Loading Data with COPY

posted Sep 13, 2012, 10:42 AM by Sachchida Ojha
COPY FROM copies data from a file (or standard input) into a table (appending the data to whatever is in the table already). If copying data from a file, the file must be accessible to the master host and the name must be specified from the viewpoint of the master host. When STDIN or STDOUT is specified, data is transmitted via the connection between the client and the master server. COPY is non-parallel, meaning that data is loaded in a single process via the Greenplum master instance

To maximize the performance and throughput of COPY, consider running multiple COPY commands concurrently in separate sessions and dividing the data to be loaded evenly across all concurrent processes. To maximize throughput, run one concurrent COPY operation per CPU.

Running COPY in Single Row Error Isolation Mode

By default, COPY stops an operation at the first error, meaning if the data being loaded contains an error, the entire operation fails and no data is loaded. Optionally, a COPY FROM command can be run in single row error isolation mode. In this mode, rows containing format errors – for example, extra or missing attributes, attributes of a wrong data type, or invalid client encoding sequences – can be skipped over while still loading all properly formatted rows. In this release, single row error isolation mode only applies to rows in the input file with format errors. Constraint errors such as violation of a NOT NULL, CHECK, or UNIQUE constraint will still be handled in ‘all-or-nothing’ input mode.

The SEGMENT REJECT LIMIT clause when added to a COPY FROM operation will run the command in single row error isolation mode. The user can specify the number of error rows acceptable (on a per-segment basis), after which the entire COPY FROM operation will be aborted and no rows will be loaded. Note that the count of error rows is per Greenplum segment, not per entire load operation. If the per-segment reject limit is not reached, then all rows not containing an error will be loaded. If the limit is not reached, all good rows will be loaded and any error rows discarded. If you would like to keep error rows for further examination, you can optionally declare an error table using the LOG ERRORS INTO clause. Any rows containing a format error would then be logged to the specified error table. For example:

=> COPY country FROM '/data/gpdb/country_data'

Data Loading Performance Tips

Drop Indexes Before Loading – If you are loading a freshly created table, the fastest way is to create the table, load the data, then create any indexes needed for the table. Creating an index on pre-existing data is quicker than updating it incrementally as each row is loaded. If you are adding large amounts of data to an existing table, it may be a faster to drop the index, load the table, and then recreate the index. Temporarily increasing the maintenance_work_mem server configuration parameter will help to speed up CREATE INDEX commands, although it will not help performance of the load itself. Dropping and recreating indexes should be done when there are no users on the system.

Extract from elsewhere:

0.2262], ["H", 0.1667, 0.6667, 0.2488], ["H", 0.3333, 0.0, 0.2488], ["H", 0.1667, 0.1667, 0.2488], ["H", 0.3333, 0.5, 0.2488], ["H", 0.5, 0.8333, 0.2488], ["H", 0.5, 0.3333, 0.2488], ["H", 0.6667, 0.6667, 0.2488], ["H", 0.8333, 0.0, 0.2488], ["H", 0.6667, 0.1667, 0.2488], ["H", 0.8333, 0.5, 0.2488], ["H", 0.0, 0.8333, 0.2488], ["H", 0.0, 0.3333, 0.2488], ["Y", 0.2547, 0.8745, 0.7778], ["O", 0.8321, 0.6885, 0.6149], ["O", 0.8871, 0.1965, 0.9037], ["O", 0.9881, 0.0003, 0.6098], ["O", 0.6004, 0.6808, 0.7537], ["Y", 0.1103, 0.5407, 0.7054], ["Y", 0.6131, 0.0858, 0.8922], ["O", 0.0927, 0.0856, 0.8489], ["O", 0.7016, 0.0997, 0.8488], ["O", 0.7865, 0.8897, 0.8113], ["N", 0.848, 0.6528, 0.8487], ["O", 0.6853, 0.3245, 0.7962], ["Y", 0.2749, 0.0715, 0.8851], ["O", 0.3121, 0.0389, 0.6818], ["O", 0.5994, 0.8954, 0.9116], ["Y", 0.9647, 0.2082, 0.856], ["Y", 0.3705, 0.8977, 0.7063], ["O", 0.1453, 0.3844, 0.7333], ["O", 0.4952, 0.525, 0.9018], ["O", 0.3578, 0.6659, 0.6155], ["O", 0.4098, 0.9851, 0.8639], ["O", 0.5139, 0.5125, 0.6136], ["Y", 0.8109, 0.0149, 0.9366], ["Y", 0.0681, 0.8851, 0.6994], ["N", 0.8437, 0.6478, 0.7819], ["Y", 0.0086, 0.1518, 0.6429], ["O", 0.579, 0.6796, 0.6664], ["Y", 0.6049, 0.4762, 0.7821], ["O", 0.2582, 0.5651, 0.9108], ["N", 0.823, 0.1389, 0.6187], ["O", 0.3665, 0.184, 0.8003], ["Ga", 0.8255, 0.4937, 0.945], ["Y", 0.964, 0.1299, 0.7195], ["Y", 0.6755, 0.5324, 0.6482], ["O", 0.0917, 0.9439, 0.787], ["Y", 0.9004, 0.521, 0.8176], ["O", 0.9806, 0.9365, 0.6622], ["Y", 0.3109, 0.3031, 0.8308], ["N", 0.2471, 0.247, 0.9129], ["N", 0.1129, 0.614, 0.7881], ["Ga", 0.3883, 0.0265, 0.9536], ["N", 0.154, 0.8434, 0.6163], ["Ga", 0.7829, 0.4113, 0.7085], ["N", 0.1115, 0.8292, 0.8955], ["N", 0.6135, 0.2267, 0.7092], ["Ga", 0.9525, 0.6521, 0.8808], ["O", 0.6649, 0.835, 0.9652], ["O", 0.9751, 0.1263, 0.7659], ["Ga", 0.1792, 0.1738, 0.9487], ["Ga", 0.7034, 0.1216, 0.6961], ["Ga", 0.0006, 0.8563, 0.6293], ["N", 0.662, 0.3376, 0.6211], ["Y", 0.832, 0.8467, 0.7668], ["O", 0.1593, 0.107, 0.7209], ["Y", 0.4021, 0.2362, 0.7077], ["O", 0.9674, 0.3457, 0.8203], ["O", 0.5648, 0.9381, 0.6805], ["N", 0.989, 0.5052, 0.9621], ["O", 0.1578, 0.329, 0.966], ["N", 0.0016, 0.0054, 0.96], ["Ga", 0.2908, 0.4186, 0.8926], ["O", 0.5283, 0.5025, 0.8227], ["Y", 0.4835, 0.6772, 0.9352], ["Y", 0.6247, 0.5176, 0.8655], ["Y", 0.1903, 0.6877, 0.6392], ["O", 0.1708, 0.4906, 0.6651], ["Y", 0.2092, 0.5455, 0.8263], ["O", 0.6627, 0.3505, 0.9651], ["Y", 0.6208, 0.7867, 0.7083], ["O", 0.0823, 0.6055, 0.8566], ["O", 0.3119, 0.1733, 0.6128], ["N", 0.1971, 0.3868, 0.8586], ["Y", 0.5239, 0.1534, 0.8261], ["O", 0.3999, 0.7202, 0.8465], ["N", 0.8493, 0.5172, 0.6759], ["O", 0.4228, 0.3654, 0.748], ["O", 0.702, 0.0262, 0.7316], ["O", 0.179, 0.7515, 0.6824], ["N", 0.7959, 0.517, 0.9069], ["Y", 0.5893, 0.8897, 0.8251], ["O", 0.4497, 0.3603, 0.6682], ["Y", 0.0252, 0.814, 0.9394], ["N", 0.4931, 0.9775, 0.7951], ["Y", 0.6064, 0.1358, 0.7587], ["O", 0.0099, 0.5082, 0.6148], ["Y", 0.0123, 0.3499, 0.7738], ["O", 0.5003, 0.5092, 0.9643], ["N", 0.2065, 0.8593, 0.9641], ["Y", 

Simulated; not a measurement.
{"series": "The 180° wall on (010), with the tetragonal pattern reversed and the polar layers in register, which is locally Pbca, moving so that the threefold oxygens pass through the cations' plane, into the next tetrahedron along c, with Y in place of a cation paired with a vacancy of O, with a charge of +1, at (0, 0, 0) and (0.25, −0.25, 0.25) of the non-polar parent's cell, in a supercell of 168 sites", "what_changes": "the crystal", "about": "These values are gathered from the members' own records, and the series may have further members that aren't given here. A pair of members is compared in the methods that have both. The methods disagree on it if two put it in opposite orders, each by more than any stated margin, and it's otherwise too close to tell if one is within that margin. Signs are counted likewise. A percentage is null where the mean size is within the margin. Agreement between methods doesn't show that they're right.", "quantities": [{"quantity": "the defect's binding energy to the wall, in eV", "methods_and_checks": ["Plane-wave PAW DFT at 0 K in the DFT code. The structures are r²SCAN+rVV10's, and the other methods are single points on those, scaled to their own lattices. No measured binding energy was found. In cells of about twice the area, those of 20 defects in wurtzites changed by 8% on average, three in PbTiO₃ by 26% and seven in HfO₂ by 25%."], "members": [{"member": "HfO₂", "r²SCAN+rVV10": 0.026, "r²SCAN": 0.029, "PBEsol": 0.029, "LDA": 0.026, "HSE06": 0.023}, {"member": "Hf₀.₅Zr₀.₅O₂ (ordered, in planes that alternate along c)", "r²SCAN+rVV10": 0.031, "r²SCAN": 0.035, "PBEsol": 0.033, "LDA": 0.031, "HSE06": 0.024}, {"member": "ZrO₂", "note": "Deep in A the search also found a form that is 0.46 eV lower in r²SCAN+rVV10. It isn't counted, since an atom had hopped or too much of the host had moved, so the form that is counted is only metastable. Deep in B the search also found a form that is 0.46 eV lower in r²SCAN+rVV10. It isn't counted, since an atom had hopped or too much of the host had moved, so the form that is counted is only metastable.", "r²SCAN+rVV10": 0.019, "r²SCAN": 0.024, "PBEsol": 0.026, "LDA": 0.015, "HSE06": 0.02}], "agreement": {"margin": 0.02, "all methods": {"on_each_member's_sign": {"agree": 2, "disagree": 0, "too_close_to_tell": 1}, "on_each_pair's_order": {"agree": 0, "disagree": 0, "too_close_to_tell": 3}}, "r²SCAN against r²SCAN+rVV10": {"on_each_member's_sign": {"agree": 2, "disagree": 0, "too_close_to_tell": 1}, "on_each_pair's_order": {"agree": 0, "disagree": 0, "too_close_to_tell": 3}, "mean_difference": 0.004, "mean_absolute_difference_as_percent_of_the_mean_size": 15.8, "mean_absolute_difference_in_changes_between_members_as_percent_of_their_mean_size": null}, "PBEsol against r²SCAN+rVV10": {"on_each_member's_sign": {"agree": 2, "disagree": 0, "too_close_to_tell": 1}, "on_each_pair's_order": {"agree": 0, "disagree": 0, "too_close_to_tell": 3}, "mean_difference": 0.004, "mean_absolute_difference_as_percent_of_the_mean_size": 15.8, "mean_absolute_difference_in_changes_between_members_as_percent_of_their_mean_size": null}, "LDA against r²SCAN+rVV10": {"on_each_member's_sign": {"agree": 2, "disagree": 0, "too_close_to_tell": 1}, "on_each_pair's_order": {"agree": 0, "disagree": 0, "too_close_to_tell": 3}, "mean_difference": -0.00133, "mean_absolute_difference_as_percent_of_the_mean_size": 5.3, "mean_absolute_difference_in_changes_between_members_as_percent_of_their_mean_size": null}, "HSE06 against r²SCAN+rVV10": {"on_each_member's_sign": {"agree": 2, "disagree": 0, "too_close_to_tell": 1}, "on_each_pair's_order": {"agree": 0, "disagree": 0, "too_close_to_tell": 3}, "mean_difference": -0.003, "mean_absolute_difference_as_percent_of_the_mean_size": 14.5, "mean_absolute_difference_in_changes_between_members_as_percent_of_their_mean_size": null}}}, {"quantity": "the barrier of the step through the defect, as the mean of its two directions, less the clean wall's, in eV", "methods_and_checks": ["Plane-wave PAW DFT at 0 K in the DFT code. The structures are r²SCAN+rVV10's, and the other methods are single points on those, scaled to their own lattices. These barriers are for a periodic cell, and none has been checked against a measurement. In AlN eight defects' effects on one changed by 100% of their mean size, on average, in a cell of twice the area."], "members": [{"member": "HfO₂", "r²SCAN+rVV10": 0.145, "r²SCAN": 0.171, "PBEsol": 0.134, "LDA": 0.094, "HSE06": 0.18}, {"member": "Hf₀.₅Zr₀.₅O₂ (ordered, in planes that alternate along c)", "r²SCAN+rVV10": 0.221, "r²SCAN": 0.208, "PBEsol": 0.201, "LDA": 0.216, "HSE06": 0.2}, {"member": "ZrO₂", "note": "Deep in A the search also found a form that is 0.46 eV lower in r²SCAN+rVV10. It isn't counted, since an atom had hopped or too much of the host had moved, so the form that is counted is only metastable. Deep in B the search also found a form that is 0.46 eV lower in r²SCAN+rVV10. It isn't counted, since an atom had hopped or too much of the host had moved, so the form that is counted is only metastable.", "r²SCAN+rVV10": 0.204, "r²SCAN": 0.229, "PBEsol": 0.194, "LDA": 0.157, "HSE06": 0.246}], "agreement": {"margin": 0.02, "all methods": {"on_each_member's_sign": {"agree": 3, "disagree": 0}, "on_each_pair's_order": {"agree": 1, "disagree": 1, "too_close_to_tell": 1}}, "r²SCAN against r²SCAN+rVV10": {"on_each_member's_sign": {"agree": 3, "disagree": 0}, "on_each_pair's_order": {"agree": 2, "disagree": 0, "too_close_to_tell": 1}, "mean_difference": 0.0127, "mean_absolute_difference_as_percent_of_the_mean_size": 11.2, "mean_absolute_difference_in_changes_between_members_as_percent_of_their_mean_size": 51.3}, "PBEsol against r²SCAN+rVV10": {"on_each_member's_sign": {"agree": 3, "disagree": 0}, "on_each_pair's_order": {"agree": 2, "disagree": 0, "too_close_to_tell": 1}, "mean_difference": -0.0137, "mean_absolute_difference_as_percent_of_the_mean_size": 7.2, "mean_absolute_difference_in_changes_between_members_as_percent_of_their_mean_size": 13.2}, "LDA against r²SCAN+rVV10": {"on_each_member's_sign": {"agree": 3, "disagree": 0}, "on_each_pair's_order": {"agree": 2, "disagree": 0, "too_close_to_tell": 1}, "mean_difference": -0.0343, "mean_absolute_difference_as_percent_of_the_mean_size": 18.1, "mean_absolute_difference_in_changes_between_members_as_percent_of_their_mean_size": 60.5}, "HSE06 against r²SCAN+rVV10": {"on_each_member's_sign": {"agree": 3, "disagree": 0}, "on_each_pair's_order": {"agree": 1, "disagree": 0, "too_close_to_tell": 2}, "mean_difference": 0.0187, "mean_absolute_difference_as_percent_of_the_mean_size": 17.2, "mean_absolute_difference_in_changes_between_members_as_percent_of_their_mean_size": 82.9}}}, {"quantity": "the highest climb to pass the defect, in the harder direction, less the clean wall's barrier, in eV", "methods_and_checks": ["Plane-wave PAW DFT at 0 K in the DFT code. The structures are r²SCAN+rVV10's, and the other methods are single points on those, scaled to their own lattices. These barriers are for a periodic cell, and none has been checked against a measurement. In AlN eight defects' effects on one changed by 100% of their mean size, on average, in a cell of twice the area."], "members": [{"member": "HfO₂", "r²SCAN+rVV10": 0.194, "r²SCAN": 0.217, "PBEsol": 0.182, "LDA": 0.144, "HSE06": 0.219}, {"member": "Hf₀.₅Zr₀.₅O₂ (ordered, in planes that alternate along c)", "r²SCAN+rVV10": 0.278, "r²SCAN": 0.262, "PBEsol": 0.255, "LDA": 0.274, "HSE06": 0.245}, {"member": "ZrO₂", "note": "Deep in A the search also found a form that is 0.46 eV lower in r²SCAN+rVV10. It isn't counted, since an atom had hopped or too much of the host had moved, so the form that is counted is only metastable. Deep in B the search also found a form that is 0.46 eV lower in r²SCAN+rVV10. It isn't counted, since an atom had hopped or too much of the host had moved, so the form that is counted is only metastable.", "r²SCAN+rVV10": 0.245, "r²SCAN": 0.268, "PBEsol": 0.234, "LDA": 0.198, "HSE06": 0.28}], "agreement": {"margin": 0.02, "all methods": {"on_each_member's_sign": {"agree": 3, "disagree": 0}, "on_each_pair's_order": {"agree": 2, "disagree": 1}}, "r²SCAN against r²SCAN+rVV10": {"on_each_member's_sign": {"agree": 3, "disagree": 0}, "on_each_pair's_order": {"agree": 2, "disagree": 0, "too_close_to_tell": 1}, "mean_difference": 0.01, "mean_absolute_difference_as_percent_of_the_mean_size": 8.6, "mean_absolute_difference_in_changes_between_members_as_percent_of_their_mean_size": 46.4}, "PBEsol against r²SCAN+rVV10": {"on_each_member's_sign": {"agree": 3, "disagree": 0}, "on_each_pair's_order": {"agree": 3, "disagree": 0}, "mean_difference": -0.0153, "mean_absolute_difference_as_percent_of_the_mean_size": 6.4, "mean_absolute_difference_in_changes_between_members_as_percent_of_their_mean_size": 14.3}, "LDA against r²SCAN+rVV10": {"on_each_member's_sign": {"agree": 3, "disagree": 0}, "on_each_pair's_order": {"agree": 3, "disagree": 0}, "mean_difference": -0.0337, "mean_absolute_difference_as_percent_of_the_mean_size": 14.1, "mean_absolute_difference_in_changes_between_members_as_percent_of_their_mean_size": 54.8}, "HSE06 against r²SCAN+rVV10": {"on_each_member's_sign": {"agree": 3, "disagree": 0}, "on_each_pair's_order": {"agree": 2, "disagree": 1}, "mean_difference": 0.009, "mean_absolute_difference_as_percent_of_the_mean_size": 13.0, "mean_absolute_difference_in_changes_between_members_as_percent_of_their_mean_size": 81.0}}}]}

Run ANALYZE After Loads – Whenever you have significantly altered the data in a table, running ANALYZE is strongly recommended. Running ANALYZE (or VACUUM ANALYZE) ensures that the query planner has up-to-date statistics about the table. With no statistics or obsolete statistics, the planner may make poor decisions during query planning, leading to poor performance on any tables with inaccurate or nonexistent statistics.

Run VACUUM After Load Errors – If not running in single row error isolation mode, a load operation stops at the first encountered error. The target table will already have received earlier rows before the error occurred. These rows will not be visible or accessible, but they still occupy disk space. This may amount to a considerable amount of wasted disk space if the failure happened well into a large load operation. Invoking the VACUUM command will recover the wasted space.